The short answer is: one table for each "entity" type. An entity can be defined as a person, place, thing, concept or event, which can be uniquely identified, is of interest to the business, and we can store information about.

One key to database design is data analysis (Richard Perkinson "Data Analysis: The Key to Database Design", QED c.1993)

You've identified some of the important entities in your model: player, team, season. There may be some other key entities that are missing, which may be discovered later.

The attributes of each entity need to be identified, and should be dependent on the key of the entity, and not some other key. (Every attribute should be dependent on the key, the whole key, and nothing but the key, so help me Codd.)

You also need to identify the relationships that exist between the entities. Can a player be a member of more than one team? Can a player have more than one position? If a player is traded (moves from one team to another), how will that be represented in the model?
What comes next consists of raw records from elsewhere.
Simulation summary

LAK + Boltzmann transport with a constant relaxation time run on HfNiGa [No. 189], relaxed using the r2SCAN functional (remark: the same calculation in r2SCAN missed its lab check on Hall coefficients for a constant mean free path; may not be converged; so anisotropic that a polycrystal's value can lie far from the mean; numerically unsure, as it hardly conducts in one direction) finished: ordinary low-field Hall coefficient R_H for B ∥ a at 295 K (negative for electrons) = 1.76 ×10⁻¹⁰ m³/C, ordinary Hall coefficient R_0 in the low-field limit (T = 295 K, H ∥ c, negative for electrons) = 3.57 ×10⁻¹⁰ m³/C, ordinary ⟨R_H⟩ (295 K, B → 0, orientation average) = 2.36 ×10⁻¹⁰ m³/C
ωB97M-V//ωB97X-D3(BJ) run on the gas-phase dissociation SH(NEt2) → S(NEt2) + H (remark: not checked against measurements) finished: BDE at 0 K = 2.90 eV
RPBE//rev-vdW-DF2 run on elementary step *Al(CH₃)₃Cl + *MoCl₃ → *Al(CH₃)₂Cl + *Mo(CH₃)Cl₃ on the Mo(110) surface (remark: this method puts whole depositions too far uphill; a pose with a barely broken bond is lower; a bond is so stretched that an adsorbate may be little more than its pieces) finished: ΔE of reaction with adsorbates at infinite separation = -0.94 eV
HSE06 run on oxygen vacancy in amorphous indium–gallium–zinc oxide (In:Ga:Zn atomic ratio 2:1:1), E_F at the CBM, referenced to ½O₂ (remark: a learned potential made the glass; not checked against measurements) finished: SD over samples of E_f,min + E_m,LR, q = +2 = 0.26 eV
HSE06-D3//r2SCAN+rVV10 run on Hf(NMe2)4 adsorbed on bare wurtzite ZnO(10-10), molecularly adsorbed at 0.54 per nm² (remark: not checked against measurements) finished: E_ads (negative for stable adsorption) = -3.86 eV
r²SCAN run on ZrO₂:(Gd,Nb) in the polar Pca2₁ phase, on 12.5% and 12.5% of cation sites respectively, σ = 0, one Zr₂₄Gd₄Nb₄O₆₄ SQS supercell, coherent polarization reversal with polar/spacer layer exchange (remark: the same calculation in r2SCAN+rVV10 missed its lab check; real films switch at far lower fields) finished: ideal coercive field from the steepest point of the switching energy profile, forward = 5.0 MV/cm, intrinsic E_c from the steepest slope of the path (backward) = 6.8 MV/cm
ωB97M-V/SMD//B3LYP-D4 run on Ga–As bond cleavage in Ga(OH)₂(H₂O)-AsH₂ (a cluster model of GaAs) by HCl in aqueous solution, 3 additional explicit water molecules, 1 M preassociated etchant, direct pathway without adduct formation (remark: this method missed its lab check; includes the metal's uptake of water; the metal may hold too few waters) finished: electronic energy ΔE of the prereaction complex referenced to the free reactants = -102.3 kJ mol⁻¹, electronic energy of the first transition state relative to the separated reactants (H transfer) = -2.6 kJ/mol, electronic energy of the intermediate relative to the separated reactants (with the bond whole and no new group other than water on the metal) = -50.9 kJ/mol, electronic energy of the second transition state relative to the separated reactants (Ga-Cl forms and Ga-As breaks) = -50.3 kJ/mol, electronic energy ΔE of the product complex referenced to the free reactants = -86.2 kJ mol⁻¹
RPBE//rev-vdW-DF2 run on Ru(CF₃C(O)CC(CF₃)O) surface species on the (0001) facet of Ru (remark: the same calculation in rev-vdW-DF2 missed its lab check) finished: formation energy with Ru(s), H₂O(g), CH₄(g), HF(g) and H₂(g) as reference species = 12.92 eV
HSE06 on r2SCAN geometries run on amorphous InGaZnO4 of low density (5.24 g/cm³), O vacancy holding one H (charge 0; as H on metal; the missing O was bonded to 1 In and 2 Zn; nearest metals Zn at 1.8 Å, In at 1.9 Å, Zn at 2.1 Å, Zn at 2.5 Å and Zn at 3.2 Å) (remark: not checked against measurements; a learned potential made the glass; this form is never the stable one in HSE06) finished: standard deviation of the complete electron paramagnetic resonance line shape from hyperfine coupling to indium, gallium and hydrogen nuclei = 108.3 mT, standard deviation of the complete electron paramagnetic resonance line shape from hyperfine coupling to all indium, gallium and hydrogen nuclei but the single largest contributor = 9.4 mT, participation ratio (PR) of the spin density as a fraction of a roughly 170-atom cell = 0.050
r2SCAN+rVV10 run on amorphous Al2O3 with 7.2 OH per nm², reaction O-H* + MoOF4 → O-MoOF3* + HF at a full inhibitor layer of bis(dimethylamino)dimethylsilane (bound by SiMe2(NMe2)2 + H* → SiC4H12N* + C2H7N; 1.8 per nm²), 1.11 nm² cell (remark: one patch of a glass that a learned potential made; the slab has a lower form) finished: transition-state H–F distance (reacting atoms) = 1.20 Å, transition-state Mo–O distance (reacting atoms) = 1.92 Å, transition-state O–H distance (reacting atoms) = 1.17 Å, transition-state Mo–F distance (reacting atoms) = 2.20 Å
r2SCAN+rVV10 run on amorphous SiO2 with 4.1 OH per nm², reaction [C2H3O2]* + WF6 → F* + [C2H3O2]WF5 at a full inhibitor layer of acetic acid (bound by AcOH + OH* → C2H3O2* + H2O; 3.4 per nm²), less one molecule per cell,, 1.45 nm² cell (remark: an unconfirmed saddle; one patch of a glass that a learned potential made; the slab has a lower form) finished: Bader atomic charge of the Si atom taking part in the reaction, at the transition state = 3.35 e, Bader atomic charge of the O atom taking part in the reaction, at the transition state = -1.16 e, Bader atomic charge of the W atom taking part in the reaction, at the transition state = 3.39 e, Bader atomic charge of the F atom taking part in the reaction, at the transition state = -0.74 e
rev-vdW-DF2 on r2SCAN+rVV10 geometries run on amorphous SiOCN (hydrogen content 11 at.%, cell composition Si₄₀O₄₀N₁₈C₁₀H₁₄), reaction Si-C + NH3 → Si-NH2 + H-C of one molecule with one Si-C bond, lowest of all such bonds tested (remark: barely checked against measurements; the glass is a bond-switching model; probably about 0.2 eV too low, to judge by coupled cluster on molecules) finished: ΔE‡ (relative to the separated gas molecule and glass) = 0.50 eV
r2SCAN+rVV10 run on HfO₂, polar orthorhombic phase (Pca21), (011) layer biaxially strained by -3% finished: unit-cell volume per cation site = 32.04 Å³, mean polar displacement of the anions from their fluorite sites = 0.302 Å, σ_∥ (mean in-plane stress, tensile positive) = -12.9 GPa
RPBE//rev-vdW-DF2 run on Al(CH₃)₃Br* + TaBr₄* → Al(CH₃)₂Br* + Ta(CH₃)Br₄* step on the (110) surface of Al₃Ta with Al termination (remark: only an estimate, as no saddle converged; further bonds break past the saddle) finished: activation energy E_a (reference: reactants adsorbed separately) = 1.99 eV
r²SCAN run on Ru₂Al₃ [No. 139], Ti_Ru center finished: point-defect relaxation volume from a 245-site supercell calculation = 5.7 Å³, minimum interatomic distance between the defect atom and Ru = 2.53 Å, Ti defect-atom offset from the site center, Δr = 0.26 Å
PBEsol + Boltzmann transport run on fcc Cu(111) with a flat, clean surface, primitive surface cell (remark: the same calculation in r2SCAN missed its lab check) finished: surface diffuseness 1 − p (0 = fully specular) = 0.199, resistivity increase due to surface scattering times film thickness, per surface, for thick films = 2.30 μΩ cm nm, 1 - p, unrelaxed (0 for a specular surface) = 0.199, resistivity increase due to surface scattering times film thickness, per surface, for thick films with specularity set to zero = 11.55 μΩ cm nm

Where we encounter "many-to-many" relationships, those are represented in a separate relationship tables. Repeating attributes also get broken into separate child tables.

It's important that you get the model right, before you start combining multiple entities into the same table. Optimization usually results in a broken model; it usually doesn't fix a model that doesn't work.

Databases are designed to handle large number of rows efficiently, when the queries are in line with the model. Databases with dozens of tables can run very efficiently, and run more efficiently than databases with fewer tables.

I'd be more concerned with getting a database design that works, than I would be concerned with optimizing a design that doesn't work.